Land access issues are evident in data on land ownership. In Guatemala, 88% of farms occupy only 16% of agricultural land, while the largest 2.5% of farms use 65% of the agricultural land. The inequality between large landowners and subsistence farmers, who farm only to meet the needs of their families, fuels huge wealth gaps. The wealthiest 10% of Guatemalans own almost 50% of the national wealth, while the poorest 10% own less than 1%.
These land access issues affect a large proportion of Guatemala’s population since 48% of Guatemalans live in rural areas. The rural population also represents the majority of Guatemala’s impoverished population. In 2014, 76.1% of the rural population lived in poverty and 35.3% lived in extreme poverty. Further, 93% of Guatemala’s extremely impoverished live in rural areas.
Guatemala’s Indigenous Population
Guatemala’s rural and indigenous populations closely overlap. More than 40% of Guatemala’s population is indigenous. The Maya make up 41.7% of the population, and 1.8% of Guatemalans are non-Mayan indigenous. Of Guatemala’s indigenous population, 79% live in poverty and 40% live in extreme poverty.
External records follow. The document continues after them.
First-principles data

The Mg_Al defect in wurtzite aluminium nitride in P6₃mc (charge -1, no free-carrier scattering, 1e20 defects/cm³) was studied in HSE06 (partly with r²SCAN force constants) + T-matrix and Boltzmann transport (remark: the same calculation in r2SCAN missed its lab check on dopants that give free carriers; the defect's scattering is probably a little low), where its mean phonon-defect scattering rate (2 THz) equals 0.079 ns⁻¹, its mean phonon-defect scattering rate (3 THz) equals 0.41 ns⁻¹, its mean phonon-defect scattering rate (4 THz) equals 1.4 ns⁻¹, its mean phonon-defect scattering rate (6 THz) equals 14 ns⁻¹, its mean phonon-defect scattering rate (8 THz) equals 41 ns⁻¹ and its mean phonon-defect scattering rate (12 THz) equals 25 ns⁻¹.
The La_C defect in 3C-carborundum (charge +3, La relaxed off the site, no free-carrier scattering, 1e20 defects/cm³) was studied in HSE06 (partly with r²SCAN force constants) + T-matrix and Boltzmann transport (remark: the same calculation in r2SCAN missed its lab check on dopants that give free carriers; the defect's scattering is probably a little low; from a small supercell, whose images affect the defect strongly), where its mean phonon-defect scattering rate (2 THz) equals 5.1 ns⁻¹, its mean phonon-defect scattering rate (3 THz) equals 680 ns⁻¹, its mean phonon-defect scattering rate (4 THz) equals 320 ns⁻¹, its mean phonon-defect scattering rate (6 THz) equals 120 ns⁻¹, its mean phonon-defect scattering rate (8 THz) equals 220 ns⁻¹ and its mean phonon-defect scattering rate (12 THz) equals 210 ns⁻¹.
Simulation summary

Ge3N4 in I-43d, neutral vacancy on the N sublattice (V_N), 28-atom supercell / PBE+D3 (remark: doubtful: the moment doesn't fit the electron count, so bands are partly filled on this k-mesh) / total magnetization of the cell: 0.892 μB / maximum local spin moment: 0.065 μB
Al7P2As5 in R3m, neutral vacancy on the P sublattice (V_P) (site 1 of 2), 56-atom supercell / DFT (LDA) (remark: doubtful: the moment doesn't fit the electron count, so bands are partly filled on this k-mesh) / total magnetization of the cell: 0.556 μB / maximum local spin moment: 0.090 μB
orthorhombic BaBr2, substitutional Se on the Br site (Se_Br) (3-fold site), 1 of 16 replaced / DFT-PBEsol / total magnetization of the cell: 0.999 μB / maximum local spin moment: 0.466 μB
HfSnO4 in P21/m, neutral Hf vacancy, 24-atom cell / DFT (LDA) / total magnetization of the cell: 3.999 μB / maximum local spin moment: 0.579 μB
ordered Si0.5Sn0.5 in P3m1, neutral vacancy on the Sn sublattice (V_Sn) (site 1 of 3), 24-atom supercell / revPBE (remark: doubtful: the moment doesn't fit the electron count, so bands are partly filled on this k-mesh) / total magnetization of the cell: 0.512 μB / maximum local spin moment: 0.327 μB
Mg3CdZn2O6 in P3m1, neutral vacancy on the Zn sublattice (V_Zn) (site 1 of 2), 36-atom supercell / DFT (LDA) (remark: doubtful: the moment doesn't fit the electron count, so bands are partly filled on this k-mesh) / total magnetization of the cell: 1.747 μB / maximum local spin moment: 0.277 μB
YAlN2 in R-3m, substitutional Zn on the Y site (Zn_Y), 1 of 7 replaced / DFT-r2SCAN / total magnetization of the cell: 0.926 μB / maximum local spin moment: 0.090 μB
Sr6GaN5 in P6_3/mcm, substitutional C on the N site (C_N) (3-fold site), 1 of 10 replaced / DFT-PBE / total magnetization of the cell: 1 μB / maximum local spin moment: 0.364 μB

DFT results

formula & space group & case & theory & remark & result \\
\hline
Sc$_3$MgRu$_2$ & P4/mmm & at the r2SCAN equilibrium geometry & r²SCAN & - & areal ballistic conductance for transport normal to the (001) plane 0.564 ×10¹⁵ S/m²; areal ballistic conductance for transport normal to the (100) plane 0.525 ×10¹⁵ S/m²; areal ballistic conductance for transport normal to the (110) plane 0.596 ×10¹⁵ S/m²; areal ballistic conductance for transport normal to the (101) plane 0.574 ×10¹⁵ S/m²; areal ballistic conductance for transport normal to the (111) plane 0.611 ×10¹⁵ S/m² \\
transition state of the gas-phase reaction Si(CH3)3(N(CH3)2) + Si(OH)(OSiH3)3 → Si(CH3)3(OSi(OSiH3)3) + HN(CH3)2 & - & singlet path; second reactant: a molecular model of a lone silanol; surface modeled: silica & ωB97X-D3(BJ) & - & H-N distance (forming bond) 1.04 angstrom; Mayer bond order between the bond-forming H and N atoms 0.84 \\
D513 Ni2Al3(11-20) with one adsorbed O atom per cell & - & slab supercell with a 135 Å² surface area per side & LAK + Boltzmann transport & the same calculation in r2SCAN missed its lab check on pure metals & 1 - p (0 for a specular surface) 0.382; thickness-normalized surface resistivity contribution, Δρ·t per surface, thick film, current-direction average 12.06 μΩ cm nm; thickness-normalized surface resistivity contribution, Δρ·t per surface, thick film, [0001] current direction 14.96 μΩ cm nm; thickness-normalized surface resistivity contribution, Δρ·t per surface, thick film, [1$\bar{1}$00] current direction 9.16 μΩ cm nm; diffuse scattering cross-section per defect, σ$_{diff}$ 42.2 Å²; rise in ρd above the clean-surface value, normalised to one defect per nm² 13.34 μΩ cm nm \\
gaseous Ni(CO)3(NH3) & - & name: amminetricarbonylnickel & PBE0-D3(BJ)//ωB97X-D3(BJ) & not checked against measurements; the double hybrid and the other functionals disagree & vertical IP 7.47 eV; adiabatic IE 6.95 eV \\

As such, most of the indigenous population lives in rural areas, as 80% of the rural population is indigenous.
With poverty rates highest among indigenous and rural populations, land access issues disproportionately affect these groups. Many indigenous and rural farmers depend on farming inherited tracts of land to support themselves and their families. As those lands become less fertile due to natural disasters, resource depletion and overuse, subsistence farmers lose their main source of food and income. They then become more vulnerable to poverty and related issues, like food insecurity and malnutrition.
Past Attempts to Fix Land Access in Guatemala
Land rights in Guatemala have caused many conflicts in the country. In 1952, Guatemala’s President Árbenz passed the Agrarian Reform Law, which was meant to redistribute unused agricultural land to local farmers. This angered the landowning elites, who saw the land reform as a communist attempt to divest them of private property rights. These elites contributed to the ousting of Árbenz. After Árbenz was removed from office, his land reforms were reversed.
Following the U.S.-backed coup against Árbenz, Guatemala’s government became highly militarized, and the political divide between right-wing elites and left-wing groups spiraled into a 36-year civil war. Indigenous people suffered most during the conflict, with an estimated 83% of the more than 200,000 identified casualties being Mayan.
The U.N.-brokered Accord for a Firm and Lasting Peace was signed in 1996. This officially concluded a seven-year peace negotiation process and ended the civil war. They attempted to address the legacies of the marginalization of Guatemala’s indigenous populations and of the inequitable land rights in Guatemala. In acknowledgment of the marginalization of indigenous populations in Guatemala, the Peace Accords called for the protection of indigenous land rights and compensation for lands previously taken from them. They also stated the need for increased political participation among indigenous populations.
Room for Improvement to Land Rights in Guatemala
Despite the promises of the Accords, Guatemala still has a long way to go in fixing indigenous land access and ownership issues. A lack of political will and power has slowed the implementation of the land rights plan outlined in the Accords. Indigenous persons in Guatemala continue to suffer forced evictions at the hands of the state. Even those who retain their land face decreased productivity and increased hardship, as the land’s fertility declines from overuse and erosion. Furthermore, indigenous and rural populations often lack access and knowledge of their land rights and how to protect them.
Overall, land rights in Guatemala are essential to supporting the livelihoods of indigenous and rural Guatemalans. Recently, international attention given to indigenous rights and legacies has increased globally. Thus, there is hope for Guatemala to receive the international support it needs to implement the land reforms described in the Peace Accords. Protecting indigenous and rural land rights is a necessary step to alleviating poverty in Guatemala.